I have reviewed it in the July/August issue of the Literary Review of Canada. Here is a portion of that review:

Cashore’s
book is an engaging and instructive roadmap for any aspiring reporter.
And he succeeds in revealing more of the truth behind the story than
anyone else has to date. He takes the reader on a fascinating,
behind-the-scenes journey of a complex journalistic investigation. The
stakes are always high, because at the heart of the story is the
suggestion that former Prime Minister Brian Mulroney may have benefited
from commissions paid by Airbus to secure a sale of jets to Air Canada.

The
secrets held by prime ministers and presidents are rarely, if ever,
fully revealed. Last year, at a speech to the annual conference of the
Investigative Reporters and Editors, legendary Watergate journalist Bob
Woodward described a dinner he recently had with former vice-president
Al Gore.

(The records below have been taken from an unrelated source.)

DFT results

Cu interstitial in a-SiO2, E_F halfway between the valence and conduction band edges
functional: DD-PBE0 on r2SCAN geometries
remark: not checked against measurements; a learned potential made the glass
charge state with the lowest formation energy: 1 e

gas-phase reaction HMe-amd → CH3NHC(CH3)N + CH3, HMe-amd: N,N'-dimethylacetamidine
functional: a collision-limit estimate on CCSD(T)//PBE0-D3(BJ) with Lindemann falloff
remark: not checked against measurements
log10 of the upper-bound first-order rate constant (s⁻¹) at 300 °C under 100 Pa of N2: -9.9

InClF2···Al(CH3)2F product complex formed by gas-phase ligand exchange between InF3 and Al(CH3)2Cl, spin singlet
functional: PW6B95-D3(BJ)//ωB97X-D3(BJ)
remark: not checked against measurements
298 K enthalpy referenced to the isolated reactants: -272.0 kJ/mol

gaseous PhOMe⁺, doublet, cation of: anisole
functional: ωB97X-D3(BJ)
shortest C–H bond distance: 1.091 Å
largest carbon–hydrogen bond length: 1.099 Å
shortest C–O bond distance: 1.299 Å
largest carbon–oxygen bond length: 1.452 Å
shortest C–C bond length: 1.371 Å
longest C–C bond distance: 1.444 Å

a free-standing (101) film of 8 cation layers cut from polar orthorhombic (Pca21) HfO2, polar axis c, with 5 H2O taken up on each face per 36 Å² cell
functional: r2SCAN+rVV10
remark: not checked against measurements; includes the effect of the field from its faces' net charge; it may have no barrier to the lower form; only metastable
excess stress per surface in the direction of the 5.01 Å cell edge (positive values tensile): -2.02 N/m
excess stress per surface transverse to the 5.01 Å cell edge (positive values tensile): -1.09 N/m
absolute in-plane excess shear stress per surface parallel to the 5.01 Å cell edge: 0.62 N/m

monoclinic ZrO2, Hg_Zr, μ_tot(q = -3) = 1 μB, μ_tot(q = -4) = 0 μB
functional: HISS
remark: one charge is never the lowest (negative U); it has rearranged away from the named sites; such barriers missed their lab check, and real ones can be far lower
classical electron-capture energy barrier from the crossing of the configuration-coordinate curves, initial charge -3: 0.00 eV
Marcus activation energy for electron capture by the defect in charge state -3: 0.00 eV

amorphous Al2O3 film on amorphous InGa3Zn2O8, O atom (bonded to 3 Al at 1.75 to 1.96 Å; 2.3 Å from the defect's centre; 5.4 Å into the amorphous Al2O3 from the interface) at an O vacancy (charge +2; 5.2 Å into the amorphous Al2O3 from the interface) in a stack
functional: PBEsol ΔSCF on HSE06 geometries
remark: atoms' shifts narrowly missed their lab check; one small model of the interface; includes this model's interface dipole
O 1s core-electron binding energy shift (ΔCEBE), zeroed at the interior average of the amorphous InGa3Zn2O8 film without the defect: 1.01 eV
O 1s initial-state shift with respect to the average binding energy in the interior of the amorphous InGa3Zn2O8 without the defect: -0.06 eV
final-state contribution to the O 1s core-level shift relative to the mean line inside defect-free amorphous InGa3Zn2O8: 1.07 eV

HfCp2Cl2 adsorbed on hydroxylated α-Al2O3(0001), with 15.3 bridging OH per nm², molecular adsorbate, areal density 0.73 nm⁻²
functional: rev-vdW-DF2//r2SCAN+rVV10
remark: not checked against measurements
binding energy to the surface (negative if bound): -0.86 eV

quartz (SiO2) in P3221, No. 154, V_O, μ_tot(q = 0) = 0 μB, μ_tot(q = -1) = 1 μB
functional: r2SCAN meta-GGA
remark: the same atoms are lower as another defect; one charge would lose its carrier to a band; such energies were too low in their lab check
optical ionization energy (vertical) for electron detrapping from charge -1: 1.72 eV
vertical optical emission energy, defect to valence band, charge -1 before capture: 4.89 eV

gas-phase dissociative electron attachment e⁻ + Ti(NH2)2(NMe2) → Ti(NH2)(NMe2)⁻ + NH2
functional: B2GP-PLYP-D3(BJ)//ωB97X-D3(BJ)
remark: not checked against measurements; spin-contaminated
thermodynamic threshold (T = 0 K): 3.89 eV

bimolecular abstraction CuCl + CH3 → Cu + CH3Cl in the gas phase
functional: transition-state theory with Eckart tunneling on PW6B95-D3(BJ)//ωB97X-D3(BJ)
remark: not checked against measurements; the pair may be trapped as a complex
log10 k_HPL at 100 °C (k in cm³/molecule/s): -16.5
log10 k_HPL at 200 °C (k in cm³/molecule/s): -15.7
log10 k_HPL at 300 °C (k in cm³/molecule/s): -15.2
log10 k_HPL at 400 °C (k in cm³/molecule/s): -14.8

amorphous In-Ga-Zn-O (In:Ga:Zn = 2:2:1), Ga atom (bonded to 5 O; 3.86 Å from the defect) at interstitial H (charge -1; as H on metal; nearest metals In at 1.7 Å, In at 3.1 Å, In at 3.2 Å, Ga at 3.4 Å and Ga at 3.5 Å)
functional: r2SCAN meta-GGA
remark: not checked against measurements; a learned potential made the glass; usually not the lowest form at this charge; includes a lasting rearrangement of the glass; without the cell's charged background, about 0.2 eV higher per unit of positive charge; with the core hole its sign may differ
initial-state chemical shift of the Ga 1s binding energy from its mean in the defect-free film: -0.02 eV
defect-induced initial-state shift in the Ga 1s binding energy of the same atom: 0.04 eV

a free-standing (010) film of 6 cation layers cut from polar orthorhombic (Pca21) Hf0.5Zr0.5O2, polar axis c, Hf and Zr in alternate planes, with 1 × (O added as a peroxide) on each face per 27 Å² cell
functional: one-shot HSE06 on r2SCAN+rVV10 orbitals and geometries
remark: not checked against measurements; the k-mesh can miss a band edge
electron affinity (E_vac − bulk E_C), higher-E_vac face: 2.73 eV
electron affinity (EA) based on the bulk conduction band edge, on the side where the vacuum level is lower: 2.62 eV

gas-phase dissociative electron attachment e⁻ + VO(OiPr)2 → V(OiPr)2⁻ + O
functional: PBE0-D3(BJ)//ωB97X-D3(BJ)
remark: not checked against measurements
thermodynamic threshold (T = 0 K): 5.56 eV

electron-impact cracking of CHF2CF2CHF2 gas to CHF2CF2CF2⁺ + H + 2e⁻, parent molecule: 1,1,2,2,3,3-hexafluoropropane
functional: PBE0-D3(BJ)//ωB97X-D3(BJ)
thermodynamic threshold (T = 0 K): 13.07 eV

single Rh atom on a suspended 1T-PtSe2 monolayer containing a single Pt vacancy
functional: HSE06+rVV10 on r2SCAN+rVV10 geometries
remark: not checked against measurements; may not be converged; a trap on the path costs more to leave; from below, a trap on the path costs more to leave; leaving the opening costs more; this method shows no barrier at that structure
out-of-plane diffusion barrier across the sheet from the top side, from the landing site: -0.06 eV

How much does the public know about what really went on in the
Clinton White House, Woodward asked his dinner guest. Gore thought for a
moment before replying: “About one percent.” Add to the equation
potential illegal behaviour on the part of a prime minister, and the
odds for revelation of the truth become far smaller.

When Air
Canada decided to buy 34 jets from Airbus in 1988, Karlheinz Schreiber
received about $500,000 in secret commissions per plane. Reporters with
Germany’s Der Spiegel magazine began chasing the story in 1994, and soon
they were in partnership with CBC’s the fifth estate. Cashore was
assigned to research the story for the program, and over the years his
research produced a number of important documentaries and books about
the affair.

Cashore brought with him a specific journalistic
methodology he had learned from his mentor, former newspaper reporter
and author John Sawatsky. In his groundbreaking investigation of the
RCMP security service in the 1970s and 1980s, Sawatsky learned the
importance of taping and transcribing all conversations. By studying his
own questions and the answers they produced, and analyzing the
questions posed by his colleagues and students, Sawatsky deduced that
the quality of information was often directly related to the precise
language employed in the questioning. He came up with a unique
methodology of interviewing, and he stressed the value of maintaining a
chronology of events in every story he worked on. Sawatsky also believed
in maintaining a militant neutrality in his approach, always keeping an
open mind and allowing for disconfirmatory evidence to be heard.

As
a researcher for Sawatsky’s biography of Mulroney, The Politics of
Ambition, Cashore learned the methodology well and adopted it for his
own inquiries. Much of the book’s rich detail comes in the transcripts
of Cashore’s taped interviews.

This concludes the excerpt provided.